Hum if you can get away without loose, please do so. I consider the 
loose algorithm to be a bug. What I don't like with the possibility to 
choose between loose and strict algorithm is that it will be hard to 
explain to the user what she loses using loose...
I'd prefer users not to have to worry about such details. Unless you can 
demonstrate a significant performance difference between the two, please 
only provide 'strict' support.

>> I dont know excactly how thoose work, but why should there be any
>> difference when the actual where statement doenst change. I dont see
>> anywhere that ie. a timestamp is stuck into the statement. Its all
>> static information and thus, in my head, should still hit the query cache.
>>
>> Most select needs a WHERE statment.

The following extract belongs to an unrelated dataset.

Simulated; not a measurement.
{"formula": "C19H15NO2S", "space_group": "P-1", "property": "effective masses", "method": {"name": "r²SCAN+rVV10 without spin–orbit coupling or phonons, as the bare bands' conductivity masses, averaged over each edge's carriers at 300 K", "program": "The DFT code and BoltzTraP2 26.3.1"}, "notes": ["A carrier's mass is the harmonic mean over directions.", "The distance to the next band is the least at one k-point, among the states within 0.1 eV of the edge.", "A density-of-states mass gives the effective density of states at 300 K, and can lie under the conductivity mass where a band isn't parabolic.", "Values are capped at 50 mₑ. A heavier mass is only rough, and the interpolation's noise can make it far too light.", "Coordinates of k are in the reciprocal axes of the conventional cell.", "The remaining notes are on the crystal's structure and ground state.", "In a crystal of molecules, the gap in r²SCAN+rVV10 was typically 35 to 45% narrower than by G₀W₀ in our tests."], "structure": {"cell": {"a": 8.08, "b": 9.077, "c": 11.294, "alpha": 66.39, "beta": 76.45, "gamma": 84.24}, "sites": [["C", "2i", -0.0044, 0.3337, 0.435], ["C", "2i", 0.0276, 0.3717, 0.2066], ["C", "2i", 0.0714, 0.6717, 0.666], ["C", "2i", 0.1028, 0.196, 0.7584], ["C", "2i", 0.1326, 0.1972, 0.8725], ["C", "2i", 0.1619, 0.3836, 0.4091], ["C", "2i", 0.1537, 0.0625, 0.7235], ["C", "2i", 0.1948, 0.4208, 0.1789], ["C", "2i", 0.2133, 0.0655, 0.9583], ["C", "2i", 0.2413, 0.0646, 0.0768], ["C", "2i", 0.2338, 0.9335, 0.8035], ["C", "2i", 0.2595, 0.4263, 0.2811], ["C", "2i", 0.266, 0.9301, 0.9226], ["C", "2i", 0.3296, 1.0009, 0.3599], ["C", "2i", 0.317, 0.9326, 0.1588], ["C", "2i", 0.3575, 0.8941, 0.2858], ["C", "2i", 0.3481, 0.7971, 0.0051], ["C", "2i", 0.3708, 0.801, 0.1204], ["C", "2i", 0.4304, 0.7458, 0.3218], ["H", "2i", 0.0255, 0.6342, 0.8711], ["H", "2i", 0.0827, 0.7015, 0.466], ["H", "2i", 0.0378, 0.2976, 0.6961], ["H", "2i", 0.0931, 0.2995, 0.8995], ["H", "2i", 0.129, 0.0621, 0.6333], ["H", "2i", 0.2019, 0.7083, 0.6451], ["H", "2i", 0.1953, 0.0355, 0.3799], ["H", "2i", 0.2017, 0.1671, 0.1032], ["H", "2i", 0.2167, 0.3874, 0.4867], ["H", "2i", 0.2747, 0.4509, 0.0811], ["H", "2i", 0.2743, 0.8309, 0.7771], ["H", "2i", 0.3706, 0.9429, 0.4537], ["H", "2i", 0.4014, 0.1123, 0.3021], ["H", "2i", 0.3932, 0.6986, 0.9749], ["H", "2i", 0.4793, 0.6748, 0.4089], ["O", "2i", 0.4377, 0.5181, 0.8711], ["O", "2i", 0.4678, 0.5792, 0.6315], ["N", "2i", 0.4458, 0.6877, 0.2212], ["S", "2i", 0.4678, 0.4935, 0.2494]], "relaxed_in": "r²SCAN+rVV10", "starting_structure": "a measured one from the Crystallography Open Database"}, "values": {"electron_mass_mₑ": 11, "electron_masses_by_direction_mₑ": {"at 11° from [11−1]": 7.0, "at 10° from [011]": 12, "at 25° from a": 18}, "electron_density_of_states_mass_mₑ": 8.3, "effective_density_of_conduction_states_at_300_K_per_cm3": 6e+20, "conduction_bottom_at": "near k = (−0.36, 0.45, 0.24)", "distance_to_the_next_conduction_band_eV": 0.0, "hole_mass_mₑ": 4.4, "hole_masses_by_direction_mₑ": {"along a": 1.5, "at 7° from b": "over 50", "normal to the ab plane": "over 50"}, "hole_density_of_states_mass_mₑ": 7.1, "effective_density_of_valence_states_at_300_K_per_cm3": 4.8e+20, "valence_top_at": "zone-boundary point k = (0.5, 0.5, 0)", "distance_to_the_next_valence_band_eV": 0.37}, "ground_state": {"method": "r²SCAN+rVV10", "program": "dft", "energy_above_hull_meV_per_atom": 204, "magnetic_order": "none"}, "notes_on_the_results": {"notes": ["The conduction band comes within 0.02 eV of its bottom at the zone-boundary point k = (0.5, 0.5, 0) too.", "Holes, whose edge lies at the zone-boundary point k = (0.5, 0.5, 0): 1.49 mₑ along a, 100 at 7° from b and 2700 normal to the ab plane, with a harmonic mean of 4.41. Their density-of-states mass, with all bands and valleys, is 7.13 mₑ. At the edge's own wavevector, the next band lies 0.57 eV lower. Among the states within 0.1 eV of the edge, that vertical distance falls to about 0.37 eV.", "The remaining notes are on the crystal's structure and ground state.", "Its volume ends 6% smaller than in the measured structure from which it began. The calculation leaves out thermal and zero-point expansion."], "on_the_method": {"known_error": "We have no test on crystals of molecules or on bands as narrow as its electrons' and holes', whose masses depend strongly on the functional, and whose real carriers often hop as small polarons."}}, "run_times": {"this_property": ["r²SCAN+rVV10 single point with band energies, 6 runs (76 atoms, 18 k-points): from 14 s (bands at 1 k-point) to 86 s (bands at 320 k-points) on 16 vCPUs, summing to 4.4 min.", "BoltzTraP2, band interpolation and Boltzmann transport (76 atoms, 6 bands, 349 irreducible k-points): 3 s on 4 vCPUs (Intel Xeon).", "Together these used 71 vCPU-minutes."]}}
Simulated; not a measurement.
{"formula": "ZrNi4Si2", "space_group": "P4_2/mnm", "property": "plasma frequency and Fermi velocity", "method": {"name": "r²SCAN", "program": "The DFT code and BoltzTraP2 26.3.1", "known_error": "In our tests on 28 metals, its plasma frequencies missed the measured ones by 13% in the median and were mostly too high, most of all in the magnets Fe and FeSn, at 1.7 and 2.6 times the measured."}, "notes": ["BoltzTraP2 interpolated the bands from 768 irreducible k-points. The sums over the Fermi surface are at 300 K, without spin–orbit coupling. The plasma frequency is Drude's, unscreened. All electrons are taken to have one mean free path λ, which isn't calculated. Correlations that make electrons heavier are left out."], "structure": {"cell": {"a": 6.92, "c": 3.645}, "sites": [["Zr", "2a", 0, 0, 0], ["Ni", "8i", 0.1578, 0.5886, 0], ["Si", "4f", 0.2806, 0.2806, 0]], "relaxed_in": "r²SCAN", "starting_structure": "a calculated one from the Alexandria database"}, "values": {"plasma_frequency_eV": 2.91, "rms_fermi_velocity_1e5_m_per_s": 2.41, "resistivity_times_mean_free_path_1e-16_ohm_m2": 15.2, "lowest_plasma_frequency_eV": 2.82, "highest_plasma_frequency_eV": 3.08, "resistivity_times_mean_free_path_along_best_axis_1e-16_ohm_m2": 13.9, "resistivity_times_mean_free_path_along_worst_axis_1e-16_ohm_m2": 16.0}, "ground_state": {"method": "r²SCAN", "program": "dft", "energy_above_hull_meV_per_atom": 45, "magnetic_order": "none"}, "notes_on_the_results": {"notes": ["The plasma frequency is 2.82 eV in the ab plane and 3.08 along c, with a root mean square of 2.91. On their own k-mesh, these sums have 0.70 states per eV and atom at the Fermi level.", "The resistivity times λ is 16.0 × 10⁻¹⁶ Ω m² in the ab plane and 13.9 along c, with a harmonic mean of 15.2."]}, "run_times": {"this_property": ["r²SCAN single point with band energies (14 atoms, 252 k-points, bands at 54 k-points): 30 s on 4 vCPUs (Intel Xeon).", "r²SCAN single point with band energies, 6 runs (14 atoms, 252 k-points): from 9 s (bands at 125 k-points) to 22 s (bands at 320 k-points) on 16 vCPUs, summing to 97 s.", "BoltzTraP2, band interpolation and Boltzmann transport, 4 runs (14 atoms, 10 bands): from 3 s (54 irreducible k-points) to 8 s (768 irreducible k-points) on 4 vCPUs (AMD EPYC), summing to 18 s.", "Together these used 29 vCPU-minutes."]}}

Eg. WHERE sender_name =, WHERE src
>> =, ect.ect. So i dont see how adding the max_connect_age,
>> reconnect_delay or awl_age values (which is static) will change how the
>> cache works.
>>
>>     
>
> The query cache uses the select statement as a "text" key. That means,
> using 'select' or 'SELECT' is already a different statement. If we
> implement strict expiration time, then every select of the is_in or count
> subroutines will have a timestamp:
>
> Example from sub is_in_from_awl:
>
>     my $sth = $self->prepare("SELECT 1 FROM $from_awl " .
>                              'WHERE sender_name = ? ' .
>                              'AND sender_domain = ? ' .
>                              'AND src = ? ' .
>                              'AND last_seen > ' .
>                              $self->past_tstamp($self->{sqlgrey}{awl_age},
>                                                 'DAY')
>                             );
> If now() is 2007-02-28 16:41:08, for MySQL you will get the statement
>
> SELECT 1 FROM from_awl WHERE sender_name = ? AND sender_domain = ? AND src
> = ? AND last_seen > timestamp '2007-02-28 16:11:08' - INTERVAL 36 DAY
>
> One second later, now changes to 2007-02-28 16:41:09 and you have a
> textual different select statement. For a loose implementation the part
> 'AND last_seen > timestamp '2007-02-28 16:11:08' - INTERVAL 36 DAY' will
> be ommitted and you always get the same statement (for the same src and
> sender).
>
>   

I don't believe this is a good example, I believe you get a benefit from 
the query cache only if the whole query (not only the prepared 
statement) is exactly the same. So in the example above you'll need to 
have the same timestamp AND the same sender_name, sender_domain, src. 
Losing the timestamp don't bring much benefits, because the rate at 
which the from_awl is updated (entries added, updated or deleted) 
probably is far higher than the rate at which the sender+src comes back.

Lionel